Let's get one thing straight right away: Julia Roberts does not have a Mona Lisa smile. Mona Lisa's smile is subtle and enigmatic, suggesting some secret knowledge that exists just below the surface. Roberts' smile is wide and toothy, suggesting a warm personality that bubbles right over the surface. That's not to say one is better, just to point out that comparing Julia Roberts (especially her smile) to the Mona Lisa is a fallacy.


None of this really has much to do with Roberts' film, Mona Lisa Smile, although it's indicative of the way the film keeps trying to make connections that just aren't there. Roberts stars as Katherine Watson, fresh out of grad school and a new art-history professor at prestigious women's college Wellesley in 1953.


Berkeley-educated Katherine hopes to teach future feminist leaders, but instead she finds that Wellesley is full of smart, young women preparing themselves for marriage. She encounters four girls who represent the various stereotypes the movie would like to explore: Snobby legacy student Betty (Kirsten Dunst) is prim, proper and about to be married. Bad girl Giselle (Maggie Gyllenhaal) is the product of a broken home and has affairs with professors and married men. Intelligent Joan (Julia Stiles) is on the marriage track, too, but harbors secret ambitions to attend law school. And chubby Connie (excellent newcomer Ginnifer Goodwin) is a cello-playing loser who can't get a date.


Of course, they don't take too kindly to this unconventional new teacher, who schools them on modern art and modern feminism. Of course, they eventually warm to her, and teach her as much as she teaches them. It's the Dead Poets Society formula, although that wasn't the first or only movie to feature an inspirational teacher imparting life lessons. Roberts is miscast as the feminist iconoclast, her smile only the tip of the iceberg, but the supporting cast is strong, even with Dunst going a little overboard on her upper-crust accent.

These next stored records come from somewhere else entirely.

compound  symmetry  case  experiment  theory  result
Rb₂AgBiBr₆  No. 225  -  -  HSE06  theoretical minimum direct energy gap 3.25 eV; D_calc 4.40 g/cm3
Mg₅BeN₄  No. 6  -  -  r2SCAN  net magnetic moment μ 0.0 μB/atom
Tl₅ScO₄  No. 11  -  -  r2SCAN+rVV10  net magnetic moment μ 0.0 μB/atom
ReAlGe  No. 107  -  -  r2SCAN  compression modulus 207 GPa
(H3O)Na2(HF)2(HF2)F2  C2/m  -  -  r2SCAN+rVV10  D_calc 1.98 g/cm3; decomposition energy (negative if stable) 32 meV per atom; cohesive energy (E_coh) 3.57 eV/atom
rock-salt tin telluride  No. 225  -  bulk modulus = 43.5 GPa (cubic, 300 K)  r2SCAN+rVV10  compression modulus 47 GPa
Ag₂HgI₄ (silver tetraiodomercurate)  No. 82  -  -  r2SCAN+D4  formation energy from the elements -0.3 eV/atom
CdI2-type vanadium(II) chloride  -  -  formation enthalpy = -443 kJ/mol (hexagonal)  r2SCAN+rVV10  formation energy from the elements -1.8 eV/atom
half-Heusler FeZrTe  -  -  -  r2SCAN+rVV10  net magnetic moment μ 0.0 μB/atom
Li2IrAuZn2  P-3m1  -  -  r2SCAN  D_calc 10.56 g/cm3; decomposition energy (negative if stable) 34 meV per atom; cohesive energy (E_coh) 3.16 eV/atom; electronic density of states at the Fermi level N(E_F) 0.27 per eV per atom
CsCrTe₂  No. 166  -  -  r2SCAN+rVV10  modulus of rigidity (G) 22 GPa; Young's modulus 55 GPa
ThTe2Se  Pmmn  no spin  -  r2SCAN  formation energy from the elements -1.4 eV/atom
K₃MnO₄ (potassium hypomanganate)  No. 121  metal: K  -  r2SCAN+U  reduction potential vs. K 0.66 V; Q_red (first step, K uptake) 113 mAh/g; oxidation potential vs. K metal 2.82 V; first-step K extraction capacity 170 mAh/g
elpasolite K₂LiAlF₆  -  -  -  r2SCAN  formation energy from the elements -3.5 eV/atom
YCuAl  No. 189  -  -  r2SCAN  D_calc 5.22 g/cm3; decomposition energy (negative if stable) -64 meV per atom; cohesive energy (E_coh) 4.35 eV/atom; electronic density of states at the Fermi level N(E_F) 0.60 per eV per atom
NaLi₂AlH₆  No. 147  -  -  r2SCAN  net magnetic moment μ 0.0 μB/atom
Li₂MnO₃  No. 71  -  -  r2SCAN  net magnetic moment μ 0.0 μB/atom
alpha-dicobalt silicide  -  -  density = 7.46 g/cm³ (X-ray)  PBEsol  D_calc 7.88 g/cm3; electronic density of states at the Fermi level N(E_F) 0.84 per eV per atom
TlZnVO₄  No. 9  -  -  r2SCAN  average volume per atom 17 Å³/atom
RbBiZrS₄  No. 62  -  -  r2SCAN+rVV10  D_calc 4.74 g/cm3; decomposition energy (negative if stable) 8 meV per atom; cohesive energy (E_coh) 4.41 eV/atom
Mn₂GeO₄ (manganese orthogermanate)  No. 227  -  -  r2SCAN+U  highest magnetic moment on any atom 4.22 μ_B; saturation magnetic polarisation J_s 0.00 T; E(lowest non-FM order) − E(FM) -56 meV per magnetic atom
Cs2TaCl6  Fm-3m  -  -  PBE  D_calc 3.63 g/cm3; decomposition energy (negative if stable) -4 meV per atom; cohesive energy (E_coh) 3.74 eV/atom; electronic density of states at the Fermi level N(E_F) 1.07 per eV per atom
KNiPt₃O₈  No. 166  -  -  r2SCAN+U  formation energy from the elements -1.0 eV/atom
InPaF₆  No. 67  -  -  HSE06, on r2SCAN's cells  HSE06 gap pressure coefficient ∂E_g/∂p -210.4 meV per GPa; derivative of the HSE06 energy gap with respect to the logarithm of the volume 4.63 eV
ordered inverse spinel magnesium orthotitanate  -  -  Mg2TiO4 (Fd-3m): formation enthalpy = -2164 kJ/mol, or -3.2041 eV/atom (298 K)  r2SCAN  formation energy from the elements -3.2 eV/atom
SrCa₂Bi₂  No. 164  -  -  PBE  D_calc 5.03 g/cm3; decomposition energy (negative if stable) -23 meV per atom; cohesive energy (E_coh) 2.99 eV/atom
Cs₂CuVS₄  No. 70  gap: HSE06, wavelength: 589, thickness: 500  -  r2SCAN+rVV10 with independent particles and HSE06's gap  high-frequency dielectric constant ε_∞ in the independent-particle approximation 4.90
Zr₂FeB₃  No. 194  -  -  r2SCAN  average volume per atom 13 Å³/atom
DyCuSb₂  No. 129  -  -  r2SCAN  formation energy from the elements -0.7 eV/atom
BPS₃  No. 19  start: r²SCAN  -  GW (G0W0 from r2SCAN)  theoretical bandgap 4.0 eV
Bi₂Ru₂O₇ (bismuth ruthenate)  No. 227  -  -  PBEsol  D_calc 9.03 g/cm3; electronic density of states at the Fermi level N(E_F) 0.17 per eV per atom
ZrGe2O6  P-31m  -  -  PBE  net magnetic moment μ 0.0 μB/atom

DFT results

[HISS] herzenbergite (stannous sulfide): calculated energy band gap = 1.5 eV [measured: band gap 1.08 eV (orthorhombic, single crystal, 300 K, indirect, optical absorption)]
[r²SCAN] Sc3HfGa2C2 (P3m1): cell volume per atom = 17 Å^3/atom
[HSE06] Al3 Mn1 Rh2 (P4/mmm), (001) plane strained biaxially by +1.5%: calculated energy band gap = 0.0 eV
[PBEsol] Mg2 Na2 P1 Sb1 (P4mm) (remark: doubtful): static dielectric constant = 19
[PBEsol] BaO (P63/mmc): wavenumber of the lowest-lying optical phonon at the Brillouin zone centre (negative if imaginary) = 75.87 1/cm, direction-averaged optical dielectric constant = 3.728, mean long-wavelength refractive index = 1.931, signed birefringence (nε − nω) = -0.007 [measured: BaO (Fm-3m): electronic permittivity 4 (square of refractive index); BaO (halite type, Fm-3m): refractive index 1.958 (at 589 nm)]
[PET-OMat-S (machine-learned potential)] Ta2Nb2CN (P3m1), +1% biaxial strain in the (11-20) plane: wavenumber of the lowest-lying optical phonon at the Brillouin zone centre (negative if imaginary) = 50.11 1/cm
[LDA] Ga2 Se2 Te1 (R-3m), (0001) plane strained biaxially by +0.5%: cell volume per atom = 22 Å^3/atom [measured: unstrained Ga2 Se2 Te1 (I41md): volume 28.26 Å³/atom (diffraction)]
[WC] As2 Lu3 S1 (P-3m1): average DOS within approximately ±0.2 eV of the Fermi level = 0.242 states/eV per atom
[PBEsol+D3(BJ)] Br2 I2 Sn1 (C2/c), P = 3 GPa: calculated minimum direct energy gap = 1.410 eV
[AM05] Ca3 Hf2 N6 Zr1 (C2/m) (remark: doubtful: it includes the strain energy of another functional's geometry): alloy formation enthalpy from the R-3m parent compounds CaHfN2 and CaZrN2 = 0.898 meV per atom
[optB88-vdW] Ba2 Cu1 F2 O2 (I4/mmm): average DOS within approximately ±0.2 eV of the Fermi level = 0.107 states/eV per atom
[PBEsol] Ba2 Ga1 Zn3 (Pmm2): wavenumber of the lowest-lying optical phonon at the Brillouin zone centre (negative if imaginary) = 51.00 1/cm
[SOGGA] Al4 As2 P1 Sb1 (R3m) (remark: doubtful: the gap is so narrow that the bands may be inverted): hole effective mass mh* harmonically averaged over directions = 0.262 m_0
[r²SCAN] Al2 Ba1 In1 Pd1 (I4mm): average DOS within approximately ±0.2 eV of the Fermi level = 0.468 states/eV per atom, orientationally averaged unscreened plasma frequency = 4.834 eV, in-plane Drude plasma frequency = 5.065 eV, Drude plasma frequency for light polarized along c = 4.336 eV, direction-averaged ρλ = 14.86 10⁻¹⁶ Ω m², basal-plane resistivity scaling figure of merit (ρ0λ) = 13.21 10⁻¹⁶ Ω m²
[BEEF-vdW] F2 O6 P2 Se1 (P-3): E_form = -1.8 eV atom⁻¹
[r2SCAN+rVV10] As1 Co4 Ni4 P3 (I4mm): alloy formation enthalpy from the P4/nmm parent compounds CoNiP and CoNiAs = 8.414 meV per atom
[MEAM (force field)] AlN (aluminium nitride), +2% axial strain along [0001] at fixed cross-section: ΔE vs. the undeformed cell = 4.574 meV per atom, uniaxial stress σ (positive in tension) = 6.969 GPa
[r2SCAN+rVV10] Al4 Cu2 Fe1 (I4/mmm): average DOS within approximately ±0.2 eV of the Fermi level = 0.455 states/eV per atom
[PBEsol] Au1 Cu1 Hg1 S4 Sn1 (I-4): cell volume per atom = 22 Å^3/atom
[HSE06] SrTe (strontium monotelluride) (P63/mmc), uniaxial strain ∥ [11-20]: +2.4%: calculated minimum direct energy gap = 2.909 eV [measured: unstrained SrTe (Fm-3m): smallest direct gap 3.6 eV (optical spectroscopy)]
[r²SCAN] Al1 In2 Mg1 Sr2 (Cm), uniaxial strain ∥ [010]: +2.25%: largest Sr–ligand distance in the first coordination shell = 4.333 Å, average strain perpendicular to the loading direction = -0.544 %
[PBE0] KRbTiF4Cl2 (Cm): G_Hill = 7.48 GPa, E_VRH = 19.16 GPa, highest phonon frequency at q = 0 for the cell used in the calculation = 600.6 1/cm, alloy formation enthalpy from the C2/m parent compounds Rb2TiF4Cl2 and K2TiF4Cl2 = 2.233 meV per atom, νH = 0.280, longitudinal sound velocity vl (polycrystalline) = 2.983 km s⁻¹
[B3PW91] H4 Pt1 Sr2 (I4/mmm): cell volume per atom = 15 Å^3/atom
[r2SCAN+rVV10] V3 W5 (Im-3m): E_form = -0.1 eV atom⁻¹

Calculated properties

Within LAK, iridium is found to have a density of states N(E) averaged over approximately EF ± 0.4 eV of 0.935 states/eV per atom.
Within vdW-DF-cx, a sheet of Sc2Se2Te is found to have an E_vac − E_VBM of 5.7 eV.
{"compound": "V2O5", "space_group": "Fdd2", "method": "evGW0@PBEsol", "theoretical largest energy gap near the Fermi level [eV]": 5.819, "theoretical energy separation between the highest filled and lowest empty states [eV]": 5.819, "expt.": "V2O5 (orthorhombic, Pmmn): optical gap = 2.2 eV (single crystal, optical absorption edge)"}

The movie's problem lies in throwing around words like "subversive" and "progressive" to describe Katherine without ever convincingly demonstrating those qualities. Director Mike Newell tries to make a profound film that challenges the social standards of the 1950s, but all he does is throw some stereotypes up against some other stereotypes. The result is a film that feels afraid to commit, meandering through several plot lines to a dissatisfying conclusion.